Comment Writer Phoebe Snedker considers the recent bill in New Zealand, which allows for bereavement leave following pregnancy loss, arguing that whilst it is not without its flaws, it signals a move in the right direction
Content Warning: This article mentions abortion and pregnancy loss
The 25th of March saw New Zealand’s parliament vote unanimously to give mothers and their partners three days of bereavement leave after suffering a miscarriage or stillbirth. MP Ginny Anderson, who presented the bill, suggested that parents need time to process their loss without being forced to use sick pay, stating that ‘the grief that comes with miscarriage is not a sickness; it is a loss. That loss takes time – time to recover physically and mentally; time to recover with a partner.’ Whilst New Zealand is not the first country to provide miscarriage lead – with India, for example, entitling women to six weeks’ leave if they miscarry – I believe that the news of this advancement in women’s health and pregnancy care to be positive, since regardless of what stage in pregnancy a miscarriage is suffered, it is both physically and emotionally traumatic. We should not expect women to just bounce back from such an experience, and with these provinces in place, couples will be able to take the time they need to begin digesting their loss and grieve together.
It is recognised that one in four women have had a miscarriage, and around 20,000 women lose a pregnancy through miscarriage or stillbirth annually. With these figures in mind, I struggle to accept that it has taken so long for any real consideration to be given to the issue of pregnancy loss. Yet, miscarriage seems to be a concept shrouded in taboo. Kathryn Van Beek, who approached her local MP after experiencing a miscarriage, described miscarriage as t ‘ a strange, secret birth that is also a death.’ As so many women are affected by it, it is hard to contemplate why this may be, and certainly indicates that something needs to change. With pregnancy loss finally receiving some public recognition, I would hope to see the taboo and silence surrounding miscarriage and stillbirth to begin to be broken down. Further to this, I hope that other countries are influenced by New Zealand to follow suit and account for the traumatic nature of pregnancy loss.
It is also notable that parents planning to have a child through adoption or surrogacy are covered under this legislation. To me, this recognition of couples who cannot conceive naturally is particularly important, as it can be seen as normalising this route towards parenthood. These couples will still experience the emotional turmoil of the loss of the child, particularly as infertility causes emotional distress and frustration in itself. As a woman with Endometriosis, I I feel it is so important for all routes of pregnancy and parenthood to be considered equally, and so the consideration of the emotional anguish experienced by couples using surrogacy or adoption being on par with couples that conceive naturally should be recognised and praised.

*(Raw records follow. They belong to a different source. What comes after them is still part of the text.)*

Calculated properties

Compound  Space group  System  experiment  Theory  Remark  Result
Pb$_2$ZnS$_3$  Amm2, #38  -  -  r²SCAN  -  harmonic mean of the directional hole effective masses 0.570 m_0
Ba4Hf3O10  I4/mmm  -2% uniaxial strain along [001]  -  r²SCAN  doubtful  harmonic mean of the directional hole effective masses 1.487 m_0
MgCu$_2$In$_2$S$_5$  Cc, #9  -  -  r²SCAN  -  harmonic mean of the directional hole effective masses 0.718 m_0; energy relative to the ordered Cm structure -1.247 meV/atom
C6H8P2O4S  P21/m  -  -  rev-vdW-DF2  -  harmonic mean of the directional hole effective masses 0.957 m_0
Mg$_2$LuBiO$_6$  R3, #146  -  -  HSEsol  doubtful  harmonic mean of the directional hole effective masses 1.926 m_0
cadmium telluride  P4$_2$/mnm, #136  +1.12% shear deformation between [001] and [110]  unstrained CdTe (zincblende, F-43m): hole mass = 0.66 m_e (77 K)  PBEsol  -  harmonic mean of the directional hole effective masses 0.208 m_0; energy difference ΔE with respect to the unstrained lattice 0.057 meV/atom; shear stress component 0.119 GPa
InB$_2$N$_3$  P6$_3$/m, #176  3 GPa  -  optB88-vdW  -  harmonic mean of the directional hole effective masses 1.579 m_0
RbY$_2$TlSe$_4$  P$\bar{6}$m2, #187  biaxially strained by +2% in the (11$\bar{2}$0) plane  -  LAK  -  harmonic mean of the directional hole effective masses 0.726 m_0
Rb$_2$LaSbTe$_3$S  Pm, #6  -  -  AM05  doubtful  harmonic mean of the directional hole effective masses 0.710 m_0
beta-gallium(II) sulfide  P6$_3$/mmc, #194  +6.75% shear deformation between [11$\bar{2}$0] and [1$\bar{1}$00]  -  rev-vdW-DF2  -  harmonic mean of the directional hole effective masses 0.375 m_0; energy difference ΔE with respect to the unstrained lattice 12.59 meV/atom; shear stress component 2.757 GPa
ordered In$_{0.25}$Sc$_{0.75}$N  Imm2, #44  constrained to the GaSc$_3$N$_4$ lattice  -  GAM  -  harmonic mean of the directional hole effective masses 0.501 m_0
antimony trisulfide  R$\bar{3}$c, #167  -  -  PBEsol  doubtful: it relaxed to a cell whose proportions differ from the given one's by over 8%  harmonic mean of the directional hole effective masses 0.240 m_0; median photon energy of the optical transitions 2.716 eV
CdAl4Sb4Se  R3m  -2.4% uniaxial strain along [11-20]  -  LDA  -  harmonic mean of the directional hole effective masses 0.179 m_0
Na4KI5  R-3m  on the lattice of Na4AgI5  -  r²SCAN  -  harmonic mean of the directional hole effective masses 1.003 m_0
CsNa$_2$PO$_4$  I$\bar{4}$2m, #121  constrained to the CsNa$_2$VO$_4$ lattice  -  optB88-vdW  doubtful  harmonic mean of the directional hole effective masses 2.362 m_0
C4H6O2  P21/c  at 6 GPa  -  r²SCAN+D4  -  harmonic mean of the directional hole effective masses 2.912 m_0
ScAuP$_2$Se$_6$  P$\bar{3}$1c, #163  -  -  r²SCAN+D3(BJ)  -  harmonic mean of the directional hole effective masses 1.018 m_0
Se  R-3  at 1.5 GPa  Se (trigonal, P3121) at ambient pressure: hole mass = 1.4 m_e (density-of-states)  r²SCAN+D3(BJ)  doubtful  harmonic mean of the directional hole effective masses 1.753 m_0
Rb2GeClBr5  I4mm  +1.6% biaxial strain in the (001) plane  -  PBEsol+D3  doubtful  harmonic mean of the directional hole effective masses 1.334 m_0
LiGeBiSe$_3$  P3m1, #156  -  -  rev-vdW-DF2  -  harmonic mean of the directional hole effective masses 0.762 m_0; arithmetic mean of the Voigt and Reuss shear moduli 23.12 GPa; VRH Young's modulus 58.31 GPa; C$_{11}$ 83.24 GPa; C$_{12}$ 26.19 GPa
Ba2Mg2PBiO  Cm  -  -  LDA  doubtful  harmonic mean of the directional hole effective masses 0.296 m_0
ZnTiBr$_6$  Fm$\bar{3}$m, #225  -  -  PBEsol  doubtful  harmonic mean of the directional hole effective masses 0.981 m_0
CaGe$_2$S$_3$  I4/mmm, #139  -  -  TASK  -  harmonic mean of the directional hole effective masses 0.096 m_0
InGaAl5As7  R3m, no. 160  -  -  LDA  -  harmonic mean of the directional hole effective masses 0.227 m_0
C$_8$H$_4$N$_2$S$_2$  P2$_1$/c, #14  2 GPa  -  r²SCAN+D3(BJ)  -  harmonic mean of the directional hole effective masses 2.022 m_0
C$_5$H$_5$FIN  P2$_1$/m, #11  1.5 GPa  -  HSE06+D3  doubtful  harmonic mean of the directional hole effective masses 1.710 m_0
YAlCO  R$\bar{3}$m, #166  uniaxial strain ∥ [11$\bar{2}$0]: -2.4%  -  vdW-DF-C09  -  harmonic mean of the directional hole effective masses 0.424 m_0
InSnO$_3$  P$\bar{3}$1m, #162  -  -  PBEsol  -  harmonic mean of the directional hole effective masses 0.780 m_0; arithmetic mean of the Voigt and Reuss shear moduli 28.50 GPa; VRH Young's modulus 77.01 GPa; C$_{11}$ 160.7 GPa; C$_{12}$ 67.35 GPa
Sr$_2$ScAgO$_6$  Fm$\bar{3}$m, #225  -  -  r²SCAN  doubtful  harmonic mean of the directional hole effective masses 1.270 m_0
C6H8As2  P21/c  at 4 GPa  -  HLE17  -  harmonic mean of the directional hole effective masses 0.413 m_0
ordered GeSe$_{0.5}$Te$_{0.5}$  -  two-dimensional (2D) nanosheet, uniaxial strain ε$_{xx}$ = -1.5%, x ∥ shortest lattice vector  -  LDA  -  harmonic mean of the directional hole effective masses 0.103 m_0; energy difference ΔE with respect to the unstrained lattice 1.366 meV/atom; in-plane uniaxial stress (+ tensile, − compressive) -0.674 N/m
3R-silver aluminate  -  -  -  HLE16  doubtful  harmonic mean of the directional hole effective masses 1.865 m_0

Calculated properties

[N12] hexagonal CuAu₅ (P-62m), neutral copper vacancy (V_Cu), 36 atoms/cell: density of states within about 0.4 eV of the Fermi level = 0.319 states/eV per atom
[GGA-PBEsol] CdO (I4/m), (110) surface, 12.8 Å film: electron affinity = 5.03 eV
[optB88-vdW] hexagonal Al₃Ir₂La (P6/mmm), substitutional yttrium impurity at the lanthanum site (Y_La), substitution level 1/6 (remark: doubtful: it includes the strain energy of another functional's geometry): substitution energy = -0.28 eV
[HISS] cubic NiCo₄Nb (F-43m), neutral antisite niobium on the nickel sublattice (Nb_Ni), 24 atoms/cell (remark: doubtful): net spin moment of the cell = 32.2 μB
[r2SCAN+rVV10] MgZnO2 (Pmc21), neutral H interstitial, 32-atom cell, from the pure elements: formation energy = 1.99 eV
[BEEF-vdW] monoclinic Mo₂Ti₄Ge₅ (C2/c): density of states within about 0.4 eV of the Fermi level = 0.643 states/eV per atom
[AM05] Sr3GeSe4 (Pmn21), neutral Sr vacancy (site 2 of 2), 32-atom cell, from the pure elements (remark: doubtful: it includes the strain energy of another functional's geometry): formation energy = 5.98 eV
[HSE06] In3Ga2PAs4 (Cm), neutral Ga-on-As antisite (site 2 of 4), 30-atom cell: calculated gap between filled and empty levels = 0.000 eV
[vdW-DF3-opt2] tetragonal Au₅ScY₄(110) surface (P4/mmm), d_slab = 9.9 Å (remark: doubtful: it includes the strain energy of another functional's geometry): surface energy = 1.20 J/m²
[MACE-MPA-0 (machine-learned potential)] chalcopyrite MgGeP₂, substitutional silver impurity at the magnesium site (Ag_Mg), substitution level 1/10: substitution energy = 1.27 eV
[r2SCAN+rVV10] scheelite-type MoCaO₄ (I4₁/a), substitutional iridium impurity at the calcium site (Ir_Ca), substitution level 1/8: net spin moment of the cell = 3 μB, largest spin moment on one atom = 2.170 μB
[WC] hexagonal In₃PtPd₂Ti₃ (P-62m): density of states within about 0.4 eV of the Fermi level = 0.730 states/eV per atom, spin polarisation near the Fermi level = 3.22 %, largest spin moment on one atom = 0.335 μB
[HSE06] CsO3Br (R3m), (11-20) surface, 16.1 Å film: calculated band gap = 6.04 eV
[GGA-PBEsol] triclinic Ga₃AlP₄S₁₂Se₄ (P1): volume = 22.8 Å³ per atom
[BEEF-vdW] CoNi2Cu (R-3m): magnetic moment = 0.68 μB per atom
[WC] hexagonal Al₆RuSi₂(10-10) surface (P-62m), d_slab = 11.7 Å: work function = 3.64 eV
[HSE06] Pd5Ag2 (C2/c) (remark: doubtful: it includes the strain energy of another functional's geometry): formation energy = -0.04 eV per atom
[r²SCAN] Mo5RuAl2 (P-4m2), Ge substituting for Al, 1 in 8: density of states within about 0.4 eV of the Fermi level = 0.546 states/eV per atom
[LDA] La3BiSe2 (P-3m1), (10-10) surface, 11.4 Å film: work function = 3.28 eV
[LDA] SnAs, (100) film, about 8 Å thick, with Ga for the outermost Sn: work function = 4.82 eV
[HISS] tetragonal Sn₂Pb₃SSe₄ (I4/mmm): calculated widest gap near the Fermi level = 0.253 eV, calculated gap between filled and empty levels = 0.253 eV
[r²SCAN] Pt7Ag5 (P2/m), Zn substituting for Ag (next to 5 Ag and 7 Pt), 1 in 10: substitution energy = -1.00 eV
[LDA] monoclinic ZrO₂ (P2₁/c), substitutional cadmium impurity at the zirconium site (Cd_Zr), substitution level 1/8 (remark: doubtful: it includes the strain energy of another functional's geometry): substitution energy = 11.59 eV
[mBJ] tetragonal SnIn₂CdAs₄ (I-42m): calculated widest gap near the Fermi level = 0.413 eV, calculated gap between filled and empty levels = 0.413 eV
[LDA] cubic Fe₄MnSc (F-43m), substitutional molybdenum impurity at the iron site (Mo_Fe), 25% Mo doping: density of states within about 0.4 eV of the Fermi level = 1.125 states/eV per atom, spin polarisation near the Fermi level = -6.21 %, net spin moment of the cell = 5.759 μB, largest spin moment on one atom = 2.676 μB
[HSE06] monoclinic WHgO₄ (C2/c), substitutional gallium impurity at the mercury site (Ga_Hg), substitution level 1/4 (remark: doubtful: it includes the strain energy of another functional's geometry): substitution energy = -0.89 eV
[HSE06] monoclinic Cd₄ZnBeTe₆ (Cm): electron effective mass = 0.12 electron masses
[GGA-PBEsol] triclinic W₂BiCuO₈ (P1): lattice constant a = 5.009 Å, lattice constant b = 6.022 Å, lattice constant c = 6.166 Å; vs observed: a = 6.074, b = 6.083, c = 5.006 Å (crystal structure determination, on the paper's own axes)
[HSE06+D3(BJ)] monoclinic VHf₃S₄Se₄ (Pm), sheet, 1L: largest spin moment on one atom = 1.323 μB
[r2SCAN+SOC] orthorhombic Zr₄Hf₄Sc₃ (Immm): density of states within about 0.4 eV of the Fermi level = 1.290 states/eV per atom
[r²SCAN] orthorhombic RuCuLaGe₂ (F222): calculated band gap = 0.00 eV
[LDA] monoclinic InBa₂Te₄ (P2₁/m): density of states within about 0.4 eV of the Fermi level = 0.094 states/eV per atom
alpha-LiAlO2 (R-3m), +2.4% uniaxial strain along [1-100]; PBE; unit-cell edge length a: 2.877 Å; unit-cell edge length c: 14.34 Å; density: 3.245 g/cm³; ⟨dNN⟩: 1.976 Å; shortest bond length from Al to its first coordination sphere: 1.928 Å; longest Al bond length in the first coordination shell: 1.969 Å; vs experiment: unstrained LiAlO2 (R-3m): a = 2.799, c = 14.18 Å; unstrained LiAlO2 (α, R-3m): density 3.4 g/cm³ (theoretical density)
MnCo7 (P4/mmm); PBEsol; unit-cell edge length a: 3.452 Å; unit-cell edge length c: 6.907 Å; density: 9.429 g/cm³; ⟨dNN⟩: 2.438 Å; shortest bond length from Mn to its first coordination sphere: 2.441 Å; longest Mn bond length in the first coordination shell: 2.447 Å
Nb-Al compound NbAl2 (I4/mmm), at 9 GPa; PBEsol; unit-cell edge length a: 3.029 Å; unit-cell edge length c: 9.927 Å; density: 5.356 g/cm³; ⟨dNN⟩: 2.674 Å
Fe2GeLaSi (P4/nmm); PBE; unit-cell edge length a: 4.018 Å; unit-cell edge length c: 10.49 Å
Cd4Hg2STe5 (P3m1), +1% uniaxial strain parallel to [0001]; PBE; unit-cell edge length a: 4.604 Å; unit-cell edge length c: 22.81 Å; density: 6.030 g/cm³; ⟨dNN⟩: 2.799 Å; shortest bond length from Cd to its first coordination sphere: 2.572 Å; longest Cd bond length in the first coordination shell: 2.867 Å
W2CuAl5 (P4/mmm), +0.8% biaxial strain in the (110) plane; PBE; unit-cell edge length a: 3.793 Å; unit-cell edge length c: 8.316 Å; density: 7.859 g/cm³; ⟨dNN⟩: 2.668 Å; shortest bond length from W to its first coordination sphere: 2.668 Å; longest W bond length in the first coordination shell: 2.882 Å
Au-Cu-Sn compound AuCu3Sn4 (P2/m); PBEsol; unit-cell edge length a: 5.119 Å; lattice parameter b: 4.187 Å; unit-cell edge length c: 7.231 Å; density: 9.240 g/cm³; ⟨dNN⟩: 2.612 Å; lattice angle β of the conventional cell: 90.34 deg
ordered Ta0.5Nb0.5Co3 (P4/mmm); PBEsol; unit-cell edge length a: 3.585 Å; unit-cell edge length c: 7.170 Å; density: 11.31 g/cm³; ⟨dNN⟩: 2.534 Å; shortest bond length from Nb to its first coordination sphere: 2.533 Å; longest Nb bond length in the first coordination shell: 2.535 Å
B1 OSr; LDA; unit-cell edge length a: 5.079 Å; density: 5.253 g/cm³; ⟨dNN⟩: 2.539 Å; smallest separation between any strontium atom and another atom: 2.539 Å; vs experiment: a = 5.16 Å (powder, X-ray diffraction), density 4.99 g/cm³ (rock salt, 300 K, X-ray density)
GeHgO3 (R32), at 12 GPa; PBEsol; unit-cell edge length a: 5.415 Å; unit-cell edge length c: 13.03 Å; density: 9.676 g/cm³; ⟨dNN⟩: 1.954 Å; shortest bond length from Hg to its first coordination sphere: 2.151 Å; longest Hg bond length in the first coordination shell: 2.151 Å
ordered Ge0.5Si0.5O2 (C2); PBEsol; unit-cell edge length a: 8.908 Å; lattice parameter b: 5.037 Å; unit-cell edge length c: 8.431 Å; density: 2.892 g/cm³; ⟨dNN⟩: 1.687 Å; lattice angle β of the conventional cell: 90.83 deg
GeMgO6SiZn (R3); PBE; unit-cell edge length a: 4.912 Å; unit-cell edge length c: 13.90 Å; density: 4.914 g/cm³; ⟨dNN⟩: 1.865 Å; shortest bond length from Ge to its first coordination sphere: 1.880 Å; longest Ge bond length in the first coordination shell: 1.972 Å
orthorhombic PdSn, -2% isotropic strain within the (100) plane; r2SCAN; unit-cell edge length a: 6.314 Å; lattice parameter b: 3.840 Å; unit-cell edge length c: 6.346 Å; density: 9.720 g/cm³; ⟨dNN⟩: 2.671 Å; shortest bond length from Pd to its first coordination sphere: 2.671 Å; vs experiment: PdSn (Pnma): a = 6.13, b = 3.87, c = 6.32 Å (diffraction, on the paper's own axes)
Li2IrReO6 (lithium iridium rhenium oxide) (R-3); PBE; unit-cell edge length a: 5.143 Å; unit-cell edge length c: 13.34 Å; density: 7.958 g/cm³; ⟨dNN⟩: 1.933 Å
ordered Si1.5Ge1.5N4 (Pm), -0.75% isotropic strain within the (001) plane; PBEsol; unit-cell edge length a: 7.757 Å; lattice parameter b: 2.972 Å; unit-cell edge length c: 7.864 Å; density: 4.353 g/cm³; ⟨dNN⟩: 1.758 Å; shortest bond length from N to its first coordination sphere: 1.720 Å
AsCd3P (Cmme); PBEsol; unit-cell edge length a: 8.617 Å; lattice parameter b: 8.998 Å; unit-cell edge length c: 6.272 Å; density: 6.052 g/cm³; ⟨dNN⟩: 2.673 Å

However, whilst this bill is a step in the right direction, it fails to account for women who end their pregnancy through abortion. I feel this to be quite problematic, as women can require abortions for a variety of reasons, such as health reasons, financial strain, or just because they do not feel ready for a baby. All of these should be equally validated, and for the emotional and physical consequences of abortion to be overlooked here is quite the injustice. National MP Erica Stanford stated that while she supports the bill, ‘the grief and anguish and trauma experienced during an abortion and the fact that it’s not included in this bill makes me uncomfortable – personally uncomfortable.’ A woman experiencing abortion is still experiencing pain, loss, and mental and physical strain. For this to be overlooked by the bill, then, seems unjustifiable.
Nevertheless, I hope this legislation will start more conversations about miscarriage and stillbirth, and break through the silence and stigma surrounding them. The UK still has a long way to go in terms of following in New Zealand’s footsteps, as miscarriages that occur before 24 weeks of pregnancy does not qualify for any bereavement leave. However, I remain hopeful that the presence of better legislation in other countries will spark conversations about miscarriage and stillbirth within our own, breaking through the silence and stigma. Though the legislation passed has its flaws, it can certainly be viewed as a step forward in validating the trauma experienced by women and their partners through pregnancy, and erasing the stigma that characterises it.